What’s more, there was little doubt about the outcome as Monroe rolled to a five-touchdown victory.
And yet, looking across the field from the press box, I couldn’t help but note that the visiting stands were full. I also couldn’t help but think that Walnut Grove deserves a winner, in football that is.
The Warriors have enjoyed success in other sports, namely softball and basketball. But they’ve never been able to find any traction on the gridiron. Now in their 12th full-varsity season, they’ve cycled through four head coaches and had just one winning season and one playoff appearance.
Judging strictly by attendance, Walnut Grove football clearly doesn’t lack for support. Unfortunately, that doesn’t equate with winning. For years, the Chicago Cubs were dubbed “the lovable losers” because they regularly sold out Wrigley Field despite the team usually finishing at or near the bottom of its division.
At last Friday’s game against Social Circle, green and white-clad fans filled the home bleachers, despite the team’s 0-2 record. Fortunately, they were rewarded with a win, the team’s first of the season.

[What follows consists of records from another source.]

Neural-network predictions for materials that may not exist (not calculations).

amorphous Si61Mg19Zn12Al8 oxide; ML-r2SCAN+rVV10 (remark: a learned potential made the glass); density 2.8 g/cm³
β-Co (110)/hexagonal CdS (112̄0) interface; ML-r2SCAN+rVV10 (remark: this method failed a lab check); work of interfacial separation 1.8 J m⁻²
Cs2KAlAs2 (Ibam); ML-r2SCAN+rVV10; bulk modulus B 20 GPa
AgCa₆Pd₅ (Cmmm), (110) slab; ML-RPBE; S adsorption energy (RPBE) -2.2 eV
Al₃HfSi (Cmcm), (010) slab; ML-GGA-PBEsol; WF 4.2 eV
1L-arsenene supported on NiSi₂ (111); ML-r2SCAN+rVV10; rigid work of separation 0.7 J m⁻²
AsNaS (Pnma), neutral sodium monovacancy, Na-rich conditions; ML-r²SCAN; E_f 2.9 eV
BiGe₄Mn₅Sc₆ (P1̄); ML-r²SCAN; plasma energy ħω_p 1.1 eV
interface between Ga (010) and MnP-type PtSi (210); ML-r2SCAN+rVV10 (remark: this method failed a lab check); work of separation (WoS) 2.1 J m⁻²
Sc4Pt3Ag (P31m), (10-13) surface; ML-r²SCAN; surface energy per unit area 1.4 J m⁻²
InIrSn₂ (Cmcm), (310) slab; ML-r²SCAN; WF 4.3 eV
CaGa₅Pd (Pnma), (011) slab; ML-r²SCAN; adsorption energy E_ads of H at the r2SCAN level -0.2 eV
AsCa₂Mg₂O₁₂Pb₂Y (I4₁/acd); ML-r²SCAN; estimated bandgap 2.1 eV
Hf2H4O2SeS (Pc), (100) surface; ML-r2SCAN+rVV10; surface energy per unit area 0.4 J m⁻²
Au₂Ca₃Sr (C2/m); ML-r²SCAN; plasma energy ħω_p 2.7 eV
Al₃O₈Pb₂Sm (Pn3̄m); ML-r2SCAN+rVV10; electron effective mass m* 0.8 m_0
two-layer bismuth; ML-r2SCAN+rVV10 (remark: this method failed a lab check); interlayer separation energy 0.37 J m⁻²
In₂Pt₉Si (P4/mmm); ML-r²SCAN; plasma energy ħω_p 3.5 eV
SrZr0.25Sn0.75O3/KTa0.75Nb0.25O3 on SrTiO3(001); an ML model of a dielectric-dependent hybrid with spin–orbit coupling (remark: this method failed a lab check); conduction band lineup (KTa₀.₇₅Nb₀.₂₅O₃ measured from SrZr₀.₂₅Sn₀.₇₅O₃) -1.8 eV
amorphous selenium-sulfur (63 at.% Se and 37 at.% S); ML-r2SCAN+rVV10 (remark: a learned potential made the glass); density 3.4 g/cm³
Sn/Si0.375Ge0.625 on Ge(001); ML-HSE06 with spin–orbit coupling (remark: this method failed a lab check); valence band lineup (Sn measured from Si₀.₃₇₅Ge₀.₆₂₅) 0.3 eV
InₓGa₁₋ₓAs (x = 0.125)/In₀.₅₆₂₅Ga₀.₄₃₇₅As₀.₆₂₅P₀.₃₇₅, coherently strained to (001)-oriented GaSb; ML-HSE06 with spin–orbit coupling (remark: this method failed a lab check); valence band lineup (In₀.₁₂₅Ga₀.₈₇₅As measured from In₀.₅₆₂₅Ga₀.₄₃₇₅As₀.₆₂₅P₀.₃₇₅) 0.2 eV
amorphous Fe60B33Ta7; ML-r²SCAN (remark: a learned potential made the glass); formation energy E_f 0.0 eV per atom
S₂Sc₂Te (Immm); ML-r2SCAN and r2SCAN+rVV10; static dielectric constant ε_0 20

Walnut Grove has all it needs to build a successful program. They have great facilities, good numbers, solid support. Sitting as I am on the outside looking in, I can’t, and wouldn’t in this space anyway, make a judgment about coaching.
Of the quartet of head guys to guide the program, all seemed to be hard-working, well-meaning men who did, or are doing, all they can to turn things around.
So what’s the solution?
Call it what you will — a catch-22 or stuck between a rock and a hard place — but Walnut Grove is in a tough spot. They need more and better athletes to be a consistent winner. But in today’s climate, you need to win to attract and keep more and better athletes.
Over the years, I’ve seen several potential star players bail on the Warriors program for what they perceived to be greener pastures (i.e., winning programs). Had they stayed put, not only would they have likely helped they Warriors win a few more, but they would have sent a message that this is a program worth investing in.
Instead, by leaving, they sent exactly the opposite message.
But retention isn’t the only answer. Recruiting from within would be a boost. Judging just from the wrestling and basketball teams, there are some outstanding athletes roaming the halls. Many just choose to forego football.
Kudos to the young men who pour their hearts into the program and keep battling despite getting knocked down. They are true Warriors. They need and deserve some support, and not just from the bleachers on Friday nights.